The 4th Circuit case goes on as the Maryland Supreme Court reviews the state’s appeal of a lower court's striking down the tax as unconstitutional. Maryland’s brief at the state high court is due March 1, with appellees Comcast and Verizon’s brief due March 31, said a Jan. 20 order.
"The TIA bars this entire suit, because the TIA deprives federal courts of jurisdiction over any action to enjoin, suspend, or restrain the assessment, levy, or collection of any state tax where the State’s laws provide a ‘plain, speedy and efficient remedy,’ Maryland told the 4th Circuit. “This Court has held that Maryland law provides such a remedy.” The preemption "applies to actions for declaratory and injunctive relief seeking to invalidate and enjoin collection of a tax.”
Plaintiffs’ argument the tax is actually a punitive fee “fails because digital advertising is a perfectly lawful activity under Maryland law,” the state said. The U.S. Supreme Court said in a 2021 decision (CIC Services v. IRS) that "a tax cannot be deemed a penalty merely because it taxes 'conduct that [is] legal but disfavored for tax purposes,'" said Maryland: The ruling defined a penalty as "punishment for an unlawful act or omission.”
The assessment satisfies a four-prong test for determining what is a tax from the 4th Circuit’s 2013 ruling in Liberty University v. Lew, said Maryland: (1) It produces revenue for the government; (2) liability for the tax doesn't depend on a "scienter requirement," which refers to intent or knowledge of wrongdoing; (3) the tax is collected through normal means; and (4) it lacks negative legal consequences beyond requiring payment to the taxing authority.
It also satisfies a three-prong test from the 4th Circuit's 2000 ruling in Valero Terrestrial v. Caffrey, said Maryland, though the state thinks that decision is outdated and shouldn’t be applied.
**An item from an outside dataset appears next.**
Simulation summary

PBEsol run on ordered Sn0.25Si0.75 [P3m1] (remark: doubtful: it includes the strain energy of another functional's geometry) finished: ΔE_mix vs. P63/mmc Si and P63/mmc Sn = 131.1 meV atom⁻¹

It’s a tax under Valero because (1) the Maryland government imposes the charge, (2) it applies to more than one entity and (3) the revenue will benefit the public by funding educational improvements, said the state.
If the 4th Circuit decides TIA doesn't stop the court from reviewing the case, it should dismiss because “longstanding principles of federalism and comity counsel a hands-off approach to state tax administration,” said Maryland. “The district court acted well within its discretionary power to withhold injunctive and declaratory relief for prudential reasons, even in a case not constitutionally moot, after receiving notice” that a state court found Maryland’s tax law unconstitutional and that the state was seeking Maryland Supreme Court review, it said.
The 4th Circuit's usual practice is to refrain from addressing the merits when the district court didn't rule on them, noted Maryland: But if not, the appeals court should reject the constitutional challenge to a ban on passing on costs of the tax to consumers. The challenged ban restricts conduct, not speech, said Maryland. "If the prohibition affected speech at all it would be limited to an incidental effect on speech integral to the unlawful activity of directly passing on the cost of the digital ad tax to customers in violation of [Maryland] Tax-General § 7.5-102(c), which is not protected speech.”
"Applicable precedent renders it inappropriate to subject the direct pass-through prohibition to content-based restriction or political speech analysis,” added the state. Citing the 1980 SCOTUS case, Central Hudson Gas and Electric. v. New York Public Service Commission, Maryland argued the challenged ban would withstand intermediate scrutiny.